Looks like s=√x²+r² to me …

anyway, try that substitution I mentioned ​

 

[Kruum]

anyway, try that substitution I mentioned

Isn't it \frac{ \sigma }{2 \epsilon _0} \int_0^R \frac{r}{ \sqrt{x^2+r^2}}dr= \frac{ \sigma }{4 \epsilon _0} ln( \frac{ \sqrt{x^2+r^2}}{x})

 

[tiny-tim]

Isn't it \frac{ \sigma }{2 \epsilon _0} \int_0^R \frac{r}{ \sqrt{x^2+r^2}}dr= \frac{ \sigma }{4 \epsilon _0} ln( \frac{ \sqrt{x^2+r^2}}{x})

Nope!

 

[Kruum]

Okay, now I'm completely lost! Can you point out where the error is? I've been using the fact that \int \frac{f'}{f}=ln(f)+C. There is an ln in the answer, right?

 

[Kruum]

I used the substitution method and got \frac{ \sigma }{2 \epsilon _0} \int_0^R \frac{r}{ \sqrt{x^2+r^2}}dr= \frac{ \sigma }{2 \epsilon _0} ln( \frac{ \sqrt{x^2+R^2}}{x}).

 

[tiny-tim]

Okay, now I'm completely lost!
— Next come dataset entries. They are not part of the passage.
{"compound": "amorphous Mo34W16Ti10B40 (at.%)", "method": "r2SCAN", "remark": "a learned potential made the glass", "density [g/cm³]": 9.77}
{"compound": "amorphous O60Ga40", "system": "N(O)", "method": "HSE06", "remark": "this method missed its lab check; a learned potential made the glass; only 3 of 6 sites gave a value", "standard deviation over sites of the vertical level above valence band (charge -1 to 0) [eV]": 0.43}
{"compound": "amorphous SiO2–Al2O3–BaO (83.6 mol% SiO2, 5.8 mol% Al2O3, 10.6 mol% BaO)", "method": "r2SCAN+rVV10", "remark": "a learned potential made the glass", "density [g/cm³]": 2.671, "Young's modulus [GPa]": 62.930, "mean coordination of the cations": 4.352, "mean bond length [Å]": 1.847, "formation energy [eV/atom]": -3.038}
{"compound": "amorphous O63.64La18.18Si18.18", "system": "C(i)", "method": "HSE06", "remark": "this method missed its lab check; a learned potential made the glass", "standard deviation over sites of the vertical level above valence band (charge +3 to +4) [eV]": 1.40, "standard deviation over sites of the vertical level above valence band (charge +3 to +2) [eV]": 0.98, "standard deviation over sites of the vertical level above valence band (charge +2 to +1) [eV]": 0.57, "standard deviation over sites of the vertical level above valence band (charge +1 to +2) [eV]": 0.70, "standard deviation over sites of the vertical level above valence band (charge +1 to 0) [eV]": 0.49, "standard deviation over sites of the vertical level above valence band (charge 0 to +1) [eV]": 1.04}
{"compound": "amorphous Y2O3–ZrO2–HfO2 (25.8 mol% Y2O3, 47.8 mol% ZrO2, 26.4 mol% HfO2)", "method": "r2SCAN+rVV10", "remark": "a learned potential made the glass", "harmonic heat capacity (500 K) [J/(g K)]": 0.459, "harmonic heat capacity (600 K) [J/(g K)]": 0.473}
{"compound": "amorphous Hf59Si23Y18 oxide", "method": "r2SCAN+rVV10", "remark": "a learned potential made the glass; this method failed its lab check; its conductivities tend to be low", "Allen-Feldman thermal conductivity at 300 K [W/(m K)]": 0.727, "thermal diffusivity at 300 K [mm²/s]": 0.310}
{"compound": "amorphous Si29Te31Se40 (at.%)", "method": "r2SCAN", "remark": "a learned potential made the glass", "static dielectric constant": 7.578}
{"compound": "amorphous SiO2–B2O3–SrO (63.6 mol% SiO2, 13.6 mol% B2O3, 22.7 mol% SrO)", "method": "r2SCAN+rVV10", "remark": "a learned potential made the glass", "harmonic heat capacity (100 K) [J/(g K)]": 0.265, "harmonic heat capacity (150 K) [J/(g K)]": 0.389, "harmonic heat capacity (200 K) [J/(g K)]": 0.491, "harmonic heat capacity (250 K) [J/(g K)]": 0.577, "harmonic heat capacity (300 K) [J/(g K)]": 0.649, "harmonic heat capacity (400 K) [J/(g K)]": 0.760}
{"compound": "amorphous O45.45Si36.36N18.18", "system": "Cu(i)", "method": "HSE06", "remark": "this method missed its lab check in oxides; a learned potential made the glass; HSE06 spreads holes too much in silica; only 3 of 6 sites gave a value; often inside a band", "standard deviation over sites of the vertical level above valence band (charge +1 to +2) [eV]": 0.39}
{"compound": "amorphous Si69N16H15 at 2.211 g/cm³", "method": "r2SCAN+rVV10", "remark": "a learned potential made the glass; this method failed its lab check; its conductivities tend to be low", "Allen-Feldman thermal conductivity (100 K) [W/(m K)]": 0.370, "Allen-Feldman thermal conductivity (150 K) [W/(m K)]": 0.494, "Allen-Feldman thermal conductivity (200 K) [W/(m K)]": 0.567, "Allen-Feldman thermal conductivity (250 K) [W/(m K)]": 0.611, "Allen-Feldman thermal conductivity (400 K) [W/(m K)]": 0.672, "Allen-Feldman thermal conductivity (500 K) [W/(m K)]": 0.689}
{"compound": "amorphous HfAl2O5", "system": "Ir on Al's site", "method": "HSE06", "remark": "this method failed its lab check; a learned potential made the glass", "standard deviation over sites of the transition level above valence band (+2/+1) [eV]": 0.29, "standard deviation over sites of the transition level above valence band (+1/0) [eV]": 0.23, "standard deviation over sites of the transition level above valence band (0/-1) [eV]": 0.56, "standard deviation over sites of the transition level above valence band (-1/-2) [eV]": 0.35, "standard deviation over sites of the transition level above valence band (0/-2) [eV]": 0.38}
{"compound": "amorphous Ge17As31Te23Se29 (at.%)", "method": "r2SCAN+rVV10", "remark": "a learned potential made the glass", "mean Born charge (As) [e]": 0.73, "mean Born charge (Ge) [e]": 2.18, "mean Born charge (Se) [e]": -1.43, "mean Born charge (Te) [e]": -0.82}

We ran WC on sodium incorporated on the strontium sublattice (Na_Sr) in Sr2LaFeO6 (R-3) (1 out of 6) and found that its cell spin magnetic moment is 10 μB and its largest on-site spin moment is 2.421 μB.
We ran DFT (PBEsol) on chlorine incorporated on the oxygen sublattice (Cl_O) (next to 2 Ge and 1 Sn) in GeSnO4 (Cmmm) (1 out of 16) and found that its cell parameter a is 6.456 angstrom, its lattice parameter b is 6.858 angstrom, its c is 3.139 angstrom, its mean dopant–neighbour distance over the 3 closest atoms is 2.420 angstrom and its volume change per atom is 7.285 %.
When TiZrO4 (Pc) is calculated with PET-MAD-S 1.6 (machine-learned potential), the atomic volume is 11.0 Å^3/atom.
We ran DFT (PBEsol) on a SnSiGe2(11-20) slab (R3m) (H-passivated thin film, t = 4.1 Å) and found that its electron affinity (EA) is 3.12 eV.
We ran rev-vdW-DF2 on a sheet of CdSnI3Br (Cm) (1 layer) and found that its mh* (harmonic average over directions) is 0.830 m_0.
We ran PET-MAD-S 1.6 (machine-learned potential) on a Hf2ZrC3(010) slab (Immm) (film 6.9 angstroms in thickness) and found that its γ_surf is 1.85 J/m2.
When germanium incorporated on the phosphorus sublattice (Ge_P) in Al4PAs3 (Pmm2) (1-in-4 doping, with -2.4% equibiaxial strain parallel to (001)) is calculated with DFT (r2SCAN) (remark: doubtful: it includes the strain energy of another functional's geometry), the substitution energy is 2.55 eV.
When a RuWO5(010) slab (Amm2) (film 5.9 angstroms in thickness) is calculated with DFT-LDA, the vacuum work function is 5.28 eV.
We ran DFT (PBEsol) on a NbSiAs(100) slab (P4/nmm) (film 5.2 angstroms in thickness) and found that its mean NN distance is 2.568 angstrom, its film thickness measured between the outermost atomic centers is 3.464 angstrom and its minimum distance between any two atoms is 2.455 angstrom.
When thallium incorporated on the tin sublattice (Tl_Sn) (next to 4 Ge) in SnGeSi (P3m1) (1 out of 8) is calculated with DFT (r2SCAN), the electronic density of states near the Fermi level (within about 0.4 eV) is 0.124 states/eV per atom.
We ran PET-OMAD-S (machine-learned potential) on PtPd2Ni3Si3 (Amm2) and found that its atomic volume is 12.4 Å^3/atom.
When selenium incorporated on the phosphorus sublattice (Se_P) (site 2 of 2) in TaNbP2 (Pc) (1 out of 16) is calculated with DFT (r2SCAN), the calculated widest band gap in the vicinity of the Fermi level is 0.306 eV.
We ran optB88-vdW on a (010) thin film of NiCu5 (ca. 11 Å thick, outermost copper exchanged for iron) and found that its total magnetic moment per atom is 1.02 μ_B/atom.
When Pt2Pd3 (Immm) is calculated with EAM (force field), the G_VRH is 64.01 GPa and the isotropic Young's modulus in the Voigt–Reuss–Hill (VRH) scheme is 177.5 GPa.
When a neutral S vacancy (site 2 of 2) in SnSSe (P3m1) (24-atom cell, from the pure elements) is calculated with optB88-vdW (remark: doubtful: it includes the strain energy of another functional's geometry), the formation enthalpy is 1.49 eV.
When an In3AlP2As2(010) slab (Cm) (film 4.1 angstroms in thickness) is calculated with DFT (PBEsol), the mean NN distance is 2.436 angstrom, the film thickness measured between the outermost atomic centers is 3.102 angstrom and the minimum distance between any two atoms is 2.302 angstrom.
When InGa3Se3S (P3m1) is calculated with DFT-LDA (remark: doubtful: it includes the strain energy of another functional's geometry), the formation energy per atom is -0.53 eV atom⁻¹.
We ran DFT (PBE) on a Ga2AlAs2Sb(100) slab (I-4m2) (film 4.2 angstroms in thickness) and found that its ionization energy is 4.97 eV.
When chlorine incorporated on the oxygen sublattice (Cl_O) (next to 1 Ti) in macedonite (PbTiO3) (Cl doping level: 5.56%) is calculated with HSEsol, the cell spin magnetic moment is 0.999 μB and the largest on-site spin moment is 0.727 μB.
In the lab, Ge2SSe (alloy, Pnma) shows an ionisation energy of 5.6 eV (XPS). We ran HSE06@PBE on a sheet of Ge2SSe (P21/m) (2 layers) and found that its ionization energy is 4.86 eV.
In the lab, PbTe (cubic, Fm-3m) shows an electron affinity of 4.6 eV (298 K). We ran optB88-vdW on the (001) surface of rock-salt PbTe (Fm-3m) (12.9 Å film) and found that its electron affinity (EA) is 3.77 eV.
We ran DFT (PBEsol) on SnGeSi8 (P1) and found that its atomic volume is 21.5 Å^3/atom.
We ran TPSS on neutral antimony on the indium site (Sb_In) in InSbNi2O6 (R3) (40-atom supercell, elemental reference states) (remark: not the ground state; doubtful: it includes the strain energy of another functional's geometry) and found that its formation enthalpy is 1.44 eV.
When Ti substituting for Hf in HfZrCN (P3m1) (1 in 9) is calculated with DFT (r2SCAN), the electronic density of states near the Fermi level (within about 0.4 eV) is 0.294 states/eV per atom.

Can you point out where the error is? I've been using the fact that \int \frac{f'}{f}=ln(f)+C. There is an ln in the answer, right?

no, no ln …

hmm … ∫2r dr/(x² + r²) = ln(x² + r²) …

(and anyway ln(√(x² + r²)/x) = (1/2)ln(x² + r²) - lnx)

what's your f?

 

[Kruum]

no, no ln …

hmm … ∫2r dr/(x² + r²) = ln(x² + r²) …

(and anyway ln(√(x² + r²)/x) = (1/2)ln(x² + r²) - lnx)

what's your f?

Ignore that. So there's no ln in the answer? I'm just too tired to think anymore...

 

[tiny-tim]

get some sleep :zzz: …

 

[Kruum]

Looks like some food and a look at my maths book helped clear my mind... Now I get from the integral \frac{ \sigma}{2 \epsilon _0}( \sqrt{x^2+R^2}-x). So the E field would be \frac{ \sigma}{2 \epsilon _0x}( \sqrt{x^2+R^2}-x)